In our house, we like this show called Impossible Engineering.
It’s documentary style and the basic premise is they look at a phenomenal engineering feat, and then show how discoveries in the past helped make the current feat possible.
To give you an example, we were watching an episode on this amazing jetpack suit by a British company called Gravity that essentially allows a person to fly. Seriously. So cool.
But what is equally fascinating is the way the show revisits discoveries and experiences in the past that current engineers have sophisticated and expounded upon. These super intelligent people problem solved what didn’t work then to make it work now.
What in the world does this have to do with sex in marriage?
As I was mesmerized by this futuristic rocket thing this guy strapped on that allowed him to fly, I got to thinking about how we individually have experiences in our past that can equip us for better sex now.
I know what a lot of you are thinking. “So much of my past sexual stuff is unhealthy or damaging. How can any of that help me now?”
Well, let’s circle back to the jetpack.
This current day jetpack suit isn’t the first of such suits. Engineers have been fascinated for quite some time about the possibility of unencumbered human flight (you know, the kind of flight where you don’t need to climb in a plane or helicopter or hang-glider). And back in the 1950s and 60s, such a jetpack was indeed developed.
But it had issues. The biggest one being that it could fly for less than only 30 seconds, making its practical uses extremely limited. And it also had rudimentary control, making it much more dangerous.
The Gravity folks (some of whom look like they are 16, I kid you not) have relentlessly experimented, modified and invented to successfully figure out how to lengthen the flight time significantly and allow a person to fly higher, further and with more control. And then they built the jetpack using super high-tech 3D printing that found its beginnings in the 1980s.
“Again, Julie. What does this have to do with sex?”
If you have things in your past that were not quite working right sexually, what can you learn from those?
For example, if you had sex before you were married, from a biblical perspective that wasn’t the right context. But that doesn’t mean that the sexual techniques you know because of those experiences are not beneficial now in the right context of marriage. The same can be said if you were married previously and now are in a remarriage.
(Keep in mind, for purposes of this post, I’m not talking about sexual abuse. That’s a whole different topic. I am instead talking about consensual sex you had, maybe even promiscuous sex you had, as a teenager or young adult before you were married).
I had a friend tell me once that she was hesitant to try some sexual techniques in her marriage because she had learned them with another man before she was married.
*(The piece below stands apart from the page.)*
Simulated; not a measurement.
{"formula": "Sr3RhZn", "space_group": "Pmmn", "property": "orbital make-up of the electronic states", "method": {"name": "r²SCAN, with Löwdin's projections of the states", "program": "our DFT code", "known_error": "In our tests on 61 crystals, our DFT code and VASP agreed within 0.05 eV on a centre and 1 point on a share nine times in ten, but another choice of orbitals often changes a share by 10 to 60% of itself, and typically moves a centre by 0.1 eV, or by 0.3 for an early metal's d and 0.7 for a metal's p."}, "notes": ["Our DFT code projects the states on free atoms' orbitals, made orthogonal by Löwdin's method, and our own script averages over energy, so counts and shares are approximate.", "A shell's centre is the mean energy of the middle 80% of its filled states, over all its element's atoms, and its marks are the means around their 10% and 90% points. Its count includes its share of the bonds, so a formally empty shell has one too.", "In our tests against measurement (in arXiv:1505.05245 and arXiv:2007.11150), r²SCAN put the d states of Zn and Cd 1.6 to 3.2 eV too high.", "Energies are from the Fermi level, and states are counted down to −12 eV, or −17 for Zn 3d. A shell may have gaps between its marks, so its centre is a mean and needn't be a level. Weight in a distant band can pull a mark far out, and the centre too.", "Densities of states are of both spins, and are converged to about 5%, except beside narrow peaks and in dips. Those at the Fermi level are averaged over about 0.1 eV, so beside a steep edge they take in its tail.", "The rest of the states lies in shells that aren't named, such as most elements' outer s, or in no orbital, as between the atoms. Most metals' empty p shells aren't projected on, so their neighbours' counts and shares take in part of that weight.", "The empty d shell of Sr is projected on for the shares, and not for the counts.", "The d shell of Sr is wide enough to take in part of the neighbours' states, so its weight at the Fermi level can be too high."], "values": {"filled_shells": {"Rh 4d": {"electrons_per_atom": 9.1, "centre_eV": -1.8, "lower_mark_eV": -2.3, "upper_mark_eV": -1.3}, "Zn 3d": {"electrons_per_atom": 10.0, "centre_eV": -7.34, "lower_mark_eV": -7.4, "upper_mark_eV": -7.3}}, "states_at_the_fermi_level_per_eV_per_atom": 0.6, "mean_states_per_eV_per_atom_in_ranges_from_the_fermi_level": {"−1.5 to 0 eV": 0.54, "−0.3 to 0 eV": 0.47, "0 to 0.3 eV": 0.68, "0 to 1.5 eV": 0.97}, "shares_at_the_fermi_level_percent": {"Sr 4d": 58, "Rh 4d": 9, "the rest": 33}, "states_at_the_fermi_level_per_eV_per_atom_of_its_element": {"Sr 4d": 0.58, "Rh 4d": 0.26, "Zn 3d": 0.006}}, "structure": {"origin_choice": 2, "cell": {"a": 4.387, "b": 10.529, "c": 7.136}, "sites": [["Sr", "2a", 0.25, 0.25, 0.2096], ["Sr", "4e", 0.25, 0.0634, 0.7599], ["Rh", "2b", 0.25, 0.75, 0.0965], ["Zn", "2b", 0.25, 0.75, 0.4398]], "relaxed_in": "r²SCAN", "starting_structure": "a calculated one from the Alexandria database"}, "ground_state": {"method": "r²SCAN", "program": "our DFT code", "energy_above_hull_meV_per_atom": 80, "magnetic_order": "none"}, "notes_on_the_results": {"notes": ["Within 1.5 eV of the Fermi level the density of states, per eV and atom and averaged over about 0.1 eV, is highest (1.48) at the lower end of that range. Within 1.5 eV of the Fermi level it is lowest (0.36) at −0.30 eV."]}, "run_times": {"this_property": ["Our DFT code, r²SCAN single point with density of states, 2 runs (10 atoms, 160 k-points, 945-point k-mesh for the density of states): 17 to 33 s each on 16 vCPUs.", "Of these, the runs added for the analysis of the shells (methods run: r²SCAN) used 8.8 vCPU-minutes.", "Of these, the runs added for the analysis of the Fermi level (methods run: r²SCAN) used 4.5 vCPU-minutes.", "A calculation may also rest on runs that weren't added for it."]}}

I reassured her that context means everything.
Along those same lines, many sexual acts and touches that appear in pornography can be holy and edifying and enjoyable in the right exclusivity context of marriage. Yes, a husband and wife need to determine what nurtures their intimacy within godly boundaries rather than tears it down. Oral sex may or may not be wonderful for a married couple, but the fact such an act also appears in pornography does not inherently make it off limits for a husband and wife.
Also, sometimes the unhealthy patterns in our past can make us more aware of how to build healthy patterns in our sexual intimacy. Something that was just not quite right in a previous relationship or marriage can be made new and better and edifying now in our current marriage.
And let’s not forget that sometimes our current marriage also is good training ground.
As a husband and a wife, do you understand more about sex now than you did when you first were married?
Have you intentionally learned how to experience sexual pleasure more now than you did years ago?
And do you desire to continue to build authentic intimacy with what you know, rather than stay stuck in the shortcomings of the past?
There are a lot of positive things about sexual intimacy, many of which were studied long ago and are still studied to this day. We’ve made huge strides in better understanding arousal, sexual response and so on. There are more books, more websites and more resources than ever.
As a married couple, can the past help you build amazing sex in your marriage? What about what you can learn today?
Whether we are talking about sex or super cool jetpacks, if we stop growing we are going to miss out.